Saint-Saëns was very enthusiastic about his opera, travelling to Florence to soak up the atmosphere and later composing at great speed. Apart from Act 2, though, set in a convent, the score wasn’t well received. Camille Bellaigue complained that the drama didn’t really begin until Act 3 … which is where he felt the music began to slide downhill. Saint-Saëns’s score was dismissed as too Wagnerian, or too symphonic – possibly because the Organ Symphony had secured his reputation as an orchestral rather than operatic composer. Commentators had their petty digs, playing on the composer’s name: ‘Cinq sens, mais pas d’âme’ (Five senses, but no soul)!

This recording, made last autumn in Munich under the baton of Ulf Schirmer, reveals Saint-Saëns’s score to be compact, with each of its four acts having a distinct flavour. A pretty siciliana and a stately pavane help evoke the Florentine palazzo of Act 1, while a pretty, Gounod-like Ave Maria opens the convent scene. A stylish tarantella opens Act 3, where Proserpine is disguised as a gypsy, suggesting shades of Carmen (there’s even a fortune-telling scene as she tries to put the frighteners on Angiola). The brief Act 4 is pure melodrama, even when Auguste Vacquerie’s original ending to his play, from which Louis Gallet based his libretto, was watered down from two murders to a single suicide.
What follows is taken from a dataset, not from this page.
Computed values

r2SCAN run on CrMn2Co in P4/mmm finished: magnetisation = 1.16 T, spin polarisation at Fermi level = 87 %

The cast is led by Véronique Gens in the title-role, her ever-expressive colouring of text superb, from scornful and haughty courtesan to desperate lover. The role was written for a ‘falcon’ (somewhere between a dramatic soprano and mezzo), taken at the premiere by Caroline Salla, who had starred in Le timbre d’argent (the next of Saint-Saëns’s operas to be resurrected by Palazzetto Bru Zane). Gens doesn’t have the heftiest soprano but does great justice to the role. She is well contrasted with Marie-Adeline Henry’s angelic soprano as Angiola. Frédéric Antoun is a stylish Sabatino, even if he hasn’t the most ringing top notes, while Jean Teitgen’s woolly bass doesn’t have a great deal to do as Renzo. Andrew Foster-Williams’s biting baritone makes for a splendid Squarocca, the rogue who acts as Proserpine’s spy. The Munich Radio Orchestra impress, particularly in the pulsating entr’acte depicting Proserpine’s flight back to Florence.

The discs are housed in a lavishly documented hardback book, which includes a superb analysis of the score by Gérard Condé as well as Saint-Saëns’s self-defence of the work, which he originally published as a pamphlet in 1902. The composer could never understand why his opera never achieved success with critics and the public: ‘I persist in finding Proserpine excellent. The future will show I was right.’ This new recording does his opera full justice.